Dubai had the world’s fastest- growing property market from 2006 to mid-2008 because of rising demand from a growing expatriate workforce and speculation fuelled by borrowing. Prices quadrupled in the six years following the 2002 decision to allow foreign ownership of property in designated areas.

Dubailand was one of the Gulf emirate’s most ambitious developments, announced at the height of the real estate bubble.
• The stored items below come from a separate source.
We ran PET-OMAD-S (machine-learned potential) on ZrTaAu8 in Cmmm and found that its modulus of rigidity (Hill average) is 29.02 GPa, its modulus of elasticity (Hill average) is 82.10 GPa, its Voigt-Reuss-Hill Poisson ratio ν_VRH is 0.415, its vL (polycrystal) is 3.358 km/s, its vt (polycrystal) is 1.281 km/s and its elastic Debye temperature θD is 167.1 K.

When BaSrMg4Cu4 in Cmmm is calculated with PET-OMat-S (machine-learned potential), the modulus of rigidity (Hill average) is 16.78 GPa, the modulus of elasticity (Hill average) is 43.94 GPa, the maximum phonon frequency at Γ (simulation cell) is 242.1 cm^-1, the ΔH_mix relative to BaMg2Cu2 (I4/mmm) and SrMg2Cu2 (I4/mmm) is 2.008 meV atom⁻¹, the Voigt-Reuss-Hill Poisson ratio ν_VRH is 0.309 and the vL (polycrystal) is 3.828 km/s.

We ran MACE-MPA-0 (machine-learned potential) on Pb4SnSe2Te3 in R3m, no. 160 and found that its modulus of rigidity (Hill average) is 20.56 GPa, its modulus of elasticity (Hill average) is 52.57 GPa, its elastic modulus C11 is 65.77 GPa, its elastic modulus C12 is 22.57 GPa, its elastic modulus C13 is 30.79 GPa and its elastic modulus C33 is 56.65 GPa.

When KNaTa2O6 in Fm-3m, no. 225 is calculated with MACE-MPA-0 (machine-learned potential), the modulus of rigidity (Hill average) is 108.5 GPa, the modulus of elasticity (Hill average) is 271.4 GPa, the elastic modulus C11 is 389.9 GPa, the elastic modulus C12 is 76.68 GPa, the elastic modulus C44 is 84.60 GPa and the Voigt-Reuss-Hill Poisson ratio ν_VRH is 0.250.

When Mg2SnGeO6 in R3, no. 146 is calculated with PET-OMAD-S (machine-learned potential), the modulus of rigidity (Hill average) is 87.84 GPa, the modulus of elasticity (Hill average) is 222.2 GPa, the maximum phonon frequency at Γ (simulation cell) is 646.7 cm^-1, the ΔH_mix relative to MgGeO3 (R-3) and MgSnO3 (R-3) is 10.52 meV atom⁻¹, the Voigt-Reuss-Hill Poisson ratio ν_VRH is 0.265 and the vL (polycrystal) is 7.202 km/s.

We ran MACE-MPA-0 (machine-learned potential) on ScIn2Ga2N5 in R3m and found that its modulus of rigidity (Hill average) is 42.38 GPa, its modulus of elasticity (Hill average) is 113.7 GPa, its elastic modulus C11 is 196.7 GPa, its elastic modulus C12 is 85.53 GPa, its elastic modulus C13 is 69.38 GPa and its elastic modulus C33 is 234.1 GPa.

We ran PET-OMAD-S (machine-learned potential) on Sn2SiGe3 in Cm and found that its modulus of rigidity (Hill average) is 28.74 GPa, its modulus of elasticity (Hill average) is 73.70 GPa, its Voigt-Reuss-Hill Poisson ratio ν_VRH is 0.282, its Vickers hardness predicted by an empirical model is 4.340 GPa, its vL (polycrystal) is 4.281 km/s and its vt (polycrystal) is 2.358 km/s.

We ran PET-OMAD-S (machine-learned potential) on Ag2CO3 in P21/m and found that its modulus of rigidity (Hill average) is 18.47 GPa, its modulus of elasticity (Hill average) is 50.81 GPa, its Voigt-Reuss-Hill Poisson ratio ν_VRH is 0.376, its vL (polycrystal) is 3.855 km/s, its vt (polycrystal) is 1.721 km/s and its elastic Debye temperature θD is 250.8 K.

We ran PET-OMat-S (machine-learned potential) on TaCoPtZn in I-4m2, no. 119 and found that its modulus of rigidity (Hill average) is 58.84 GPa, its modulus of elasticity (Hill average) is 161.1 GPa, its elastic modulus C11 is 225.8 GPa, its elastic modulus C12 is 201.2 GPa, its elastic modulus C13 is 170.2 GPa and its elastic modulus C33 is 320.0 GPa.

We ran PBEsol on SrCa3Rh6Mg2 in R3m, no. 160 and found that its modulus of rigidity (Hill average) is 32.43 GPa, its modulus of elasticity (Hill average) is 87.57 GPa, its maximum phonon frequency at Γ (simulation cell) is 346.8 cm^-1, its ΔH_mix relative to Ca2Rh3Mg (R-3m) and Sr2Rh3Mg (R-3m) is 4.408 meV atom⁻¹, its Voigt-Reuss-Hill Poisson ratio ν_VRH is 0.350 and its vL (polycrystal) is 4.638 km/s.

When Zr8Se3S in Imm2, no. 44 is calculated with PET-MAD-S 1.6 (machine-learned potential), the modulus of rigidity (Hill average) is 41.57 GPa, the modulus of elasticity (Hill average) is 109.8 GPa, the maximum phonon frequency at Γ (simulation cell) is 275.1 cm^-1, the ΔH_mix relative to Zr2S (P63/mmc) and Zr2Se (P63/mmc) is 6.979 meV atom⁻¹, the Voigt-Reuss-Hill Poisson ratio ν_VRH is 0.321 and the vL (polycrystal) is 4.971 km/s.

We ran PET-OMat-S (machine-learned potential) on AgTi4SnC2 in P-6m2, no. 187 and found that its modulus of rigidity (Hill average) is 65.25 GPa, its modulus of elasticity (Hill average) is 166.9 GPa, its elastic modulus C11 is 244.4 GPa, its elastic modulus C12 is 77.84 GPa, its elastic modulus C13 is 70.00 GPa and its elastic modulus C33 is 212.3 GPa.

We ran PET-OMAD-S (machine-learned potential) on SnGeSi4 in Imm2, no. 44 and found that its modulus of rigidity (Hill average) is 38.26 GPa, its modulus of elasticity (Hill average) is 97.66 GPa, its Voigt-Reuss-Hill Poisson ratio ν_VRH is 0.276, its Vickers hardness predicted by an empirical model is 5.777 GPa, its vL (polycrystal) is 5.762 km/s and its vt (polycrystal) is 3.203 km/s.

We ran PET-OMAD-S (machine-learned potential) on Nb2W4Mo3 in P-3m1, no. 164 and found that its modulus of rigidity (Hill average) is 91.83 GPa, its modulus of elasticity (Hill average) is 245.5 GPa, its elastic modulus C11 is 369.3 GPa, its elastic modulus C12 is 188.4 GPa, its elastic modulus C13 is 194.2 GPa and its elastic modulus C33 is 363.9 GPa.

We ran SevenNet-l3i5 (machine-learned potential) on CaMgPH in R-3m, no. 166 and found that its modulus of rigidity (Hill average) is 30.79 GPa, its modulus of elasticity (Hill average) is 76.61 GPa, its elastic modulus C11 is 95.84 GPa, its elastic modulus C12 is 34.78 GPa, its elastic modulus C13 is 30.59 GPa and its elastic modulus C33 is 71.03 GPa.

We ran PET-OMat-S (machine-learned potential) on FeCoSnSi3 in C2, no. 5 and found that its modulus of rigidity (Hill average) is 77.90 GPa, its modulus of elasticity (Hill average) is 198.8 GPa, its maximum phonon frequency at Γ (simulation cell) is 347.8 cm^-1, its ΔH_mix relative to FeCoSn4 (I422) and FeCoSi4 (I422) is 126.7 meV atom⁻¹, its Voigt-Reuss-Hill Poisson ratio ν_VRH is 0.276 and its vL (polycrystal) is 6.283 km/s.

The resort was originally slated to be twice the size of Walt Disney World, and was reportedly worth AED335bn at its peak.

The project involved dozens of developers and sub-developers and was to feature seven themed areas, residential developments and what was planned to be the world’s largest shopping centre in Mall of Arabia.
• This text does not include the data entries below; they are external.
Calculated properties

## amorphous SiBCN with 8% H (modelled as Si28B24N54C8H10), reaction B-C + H2 → B-H + H-C of one molecule with one B-C bond, at one 1.42 Å bond picked for a low product, with the attacked B bonded to 1 N and 1 C, and the leaving C to 1 B and 2 Si at angles of 117° and 125° to the bond
r2SCAN+rVV10 results
remark: barely checked against measurements; the glass is a bond-switching model; other bonds change too; this glass's gap and easiest reactions may be those of defects; probably about 0.2 eV too low, to judge by coupled cluster on molecules; the attacked bond doesn't fully break
ΔE‡ (relative to the separated gas molecule and glass): 1.24 eV
ETS − E(lowest state of the molecule beside the bond): 1.43 eV

## amorphous TiO2 surface bearing 4.1 OH groups per nm², reaction TiCl4 → TiCl3* + Cl*, slab cell with a surface area of 1.46 nm²
rev-vdW-DF2//r2SCAN+rVV10 results
remark: r2SCAN+rVV10 missed its lab check on barriers; one patch of a glass that a learned potential made
ΔETS (vs. separated reactants): -0.69 eV

## methylated amorphous SiO2 as a model for SiOCH, with 2.8 Si–CH3 nm⁻² and 1.4 OH nm⁻², reaction O-H* + Ru(chd)(CO)3 → O-Ru(CO)3(chd·H)* (Ru(chd)(CO)3 = tricarbonyl(1,3-cyclohexadiene)ruthenium) at a full inhibitor layer of acetic acid (bound by AcOH + OH* → C2H3O2* + H2O; 0.7 per nm²), slab cell with a surface area of 1.45 nm²
ωB97M-V//r2SCAN+rVV10 results
remark: not checked against measurements; a higher saddle may lie on the way; an unconfirmed saddle; one patch of a glass that a learned potential made; the slab may have a lower form
ΔETS (vs. separated reactants): 2.16 eV
activation barrier relative to the adsorbed state: 2.78 eV
ΔE‡ shift of the TS level by the inhibitor (inhibited − uninhibited, best site on each): 1.60 eV

## bare Ru(0001), reaction Ru(chd)(CO)3 → Ru(chd)(CO)2* + CO* (Ru(chd)(CO)3 = tricarbonyl(1,3-cyclohexadiene)ruthenium) at a full inhibitor layer of trimethoxy(propyl)silane (bound by Si(nPr)(OMe)3 → SiC6H15O3* + ½ H2; 1.9 per nm²), less one molecule per cell,, 1.57 nm² cell
optB88-vdW//r2SCAN+rVV10 results
remark: not checked against measurements; an unconfirmed saddle
ΔETS (vs. separated reactants): -3.39 eV
ΔE‡ shift of the TS level by the inhibitor (inhibited − uninhibited, best site on each): -0.17 eV

## pristine W(110), reaction Mo(NMe2)4 → Mo(NMe2)3* + NMe2* (Mo(NMe2)4 = tetrakis(dimethylamido)molybdenum) at a full inhibitor layer of bis(dimethylamino)dimethylsilane (bound by SiMe2(NMe2)2 → SiC4H12N* + C2H6N*; 1.3 per nm²), slab cell with a surface area of 1.48 nm²
optB88-vdW//r2SCAN+rVV10 results
remark: not checked against measurements; the inhibitors move aside, over an unknown barrier
ΔETS (vs. separated reactants): 1.74 eV
activation barrier relative to the adsorbed state: 2.58 eV
ΔE‡ shift of the TS level by the inhibitor (inhibited − uninhibited, best site on each): 5.91 eV

## organosilicate glass (SiCOH) with CH3/Si = 2/3 (Si27C18O45H54 model), reaction Si-CH3 + H2S → Si-SH + CH4 of one molecule with one Si-CH3 bond, lowest of all such bonds tested
rev-vdW-DF2 on r2SCAN+rVV10 geometries results
remark: barely checked against measurements; the glass is a bond-switching model; probably about 0.2 eV too low, to judge by coupled cluster on molecules
ΔE‡ (relative to the separated gas molecule and glass): 1.97 eV

## bare Cu(111), reaction Hf(NEtMe)4 → C12H31HfN4* + H* (by C-H scission; Hf(NEtMe)4 = tetrakis(ethylmethylamido)hafnium) at a full inhibitor layer of butanethiol (bound by BuSH → C4H9S* + ½ H2; 6.1 per nm²), 1.48 nm² cell
optB88-vdW//r2SCAN+rVV10 results
remark: not checked against measurements; a surface atom is drawn up, over an unknown barrier; from a constrained structure, not a true saddle
ΔETS (vs. separated reactants): 2.28 eV
activation barrier relative to the adsorbed state: 3.12 eV
ΔE‡ shift of the TS level by the inhibitor (inhibited − uninhibited, best site on each): 3.21 eV

## amorphous Si3N4 surface with 4.3 NH2 nm⁻² and 4.3 NH nm⁻², reaction N-H* + WF6 → N-WF5* + HF at a full inhibitor layer of acetic acid (bound by AcOH + NH2* → C2H3O2* + NH3; 4.3 per nm²), less one molecule per cell,, slab cell with a surface area of 1.16 nm²
rev-vdW-DF2//r2SCAN+rVV10 results
remark: not checked against measurements; its edge-sharing tetrahedra may be unusually reactive; one patch of a glass that a learned potential made; the slab has a lower form
ΔETS (vs. separated reactants): 0.68 eV
activation barrier relative to the adsorbed state: 1.16 eV
ΔE‡ shift of the TS level by the inhibitor (inhibited − uninhibited, best site on each): 1.00 eV
E(adsorbed products) − E(separated reactants): -0.67 eV
reaction energy to the fully separated products, referenced to the separated reactants: -0.06 eV

## hydrogenated amorphous silicon-carbon alloy (a-SiC:H) with 42 at.% H (model composition Si40C44H60), reaction Si-H + NH3 → Si-NH2 + H2 of one molecule with one Si-H bond, cleavage of one 1.49 Å bond chosen for a low-lying transition state, between an attacked Si bonded to 1 H and 3 C and a leaving H bonded to 1 Si
r2SCAN on r2SCAN+rVV10 geometries results
remark: barely checked against measurements; the glass is a bond-switching model; probably about 0.2 eV too low, to judge by coupled cluster on molecules; the highest of 2 saddles
ΔE‡ (relative to the separated gas molecule and glass): 1.30 eV
ETS − E(lowest state of the molecule beside the bond): 1.42 eV

## hydroxylated monoclinic HfO2(-111) surface with terminal and bridging OH densities of 2.3 and 2.3 nm⁻², respectively, reaction O-H* + HfCl4 → O-HfCl3* + HCl (first ligand exchange), lateral cell area of 1.31 nm²
HSE06-D3(BJ)//r2SCAN+rVV10 results
remark: r2SCAN+rVV10 missed its lab check on barriers; a lower path may exist
relative energy of the transition state (zero = separated reactants): -2.12 eV
reverse barrier from an intermediate: 1.20 eV

## amorphous hydrogenated silicon nitride (SiN:H) with 20 atomic percent hydrogen (simulation cell Si44N62H26), reaction Si-H + CH3OH → Si-OCH3 + H2 of one molecule with one Si-H bond, one 1.47 Å bond taken as typical, bond lengths at the attacked Si: 1.47 Å to H and 1.70, 1.73, 1.78 Å to N, outgoing H attached to 1 Si
PBE0-D3(BJ) on r2SCAN+rVV10 geometries results
remark: barely checked against measurements; the glass is a bond-switching model; probably about 0.2 eV too low, to judge by coupled cluster on molecules
ΔE‡ (relative to the separated gas molecule and glass): 1.96 eV
ETS − E(lowest state of the molecule beside the bond): 1.62 eV

## amorphous SiOCN with 11 at.% H (Si40O40N18C10H14 model), reaction Si-C + H2O → Si-OH + H-C of one molecule with one Si-C bond, averaged over 3 representative bonds
rev-vdW-DF2 on r2SCAN+rVV10 geometries results
remark: barely checked against measurements; the glass is a bond-switching model; probably about 0.2 eV too low, to judge by coupled cluster on molecules
ΔE‡ (relative to the separated gas molecule and glass): 1.68 eV
ETS − E(lowest state of the molecule beside the bond): 2.14 eV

The development was placed on hold after the financial crisis triggered the collapse of Dubai’s real estate market in late-2008.

Al Malik said in May that DPG was in talks to restructure and scale back the resort, in a bid to get the project back on track by the year-end.

Business Monitor International in May warned that Dubailand should be scaled down significantly in order to fit in with the “harsh realities” of the emirate’s beleaguered real estate market.

“With….demand for new projects still weak, we believe a significant scaling down of Dubailand's ambitions is needed if it is to fit the economic realities facing Dubai in 2011,” the research consultancy said in a report.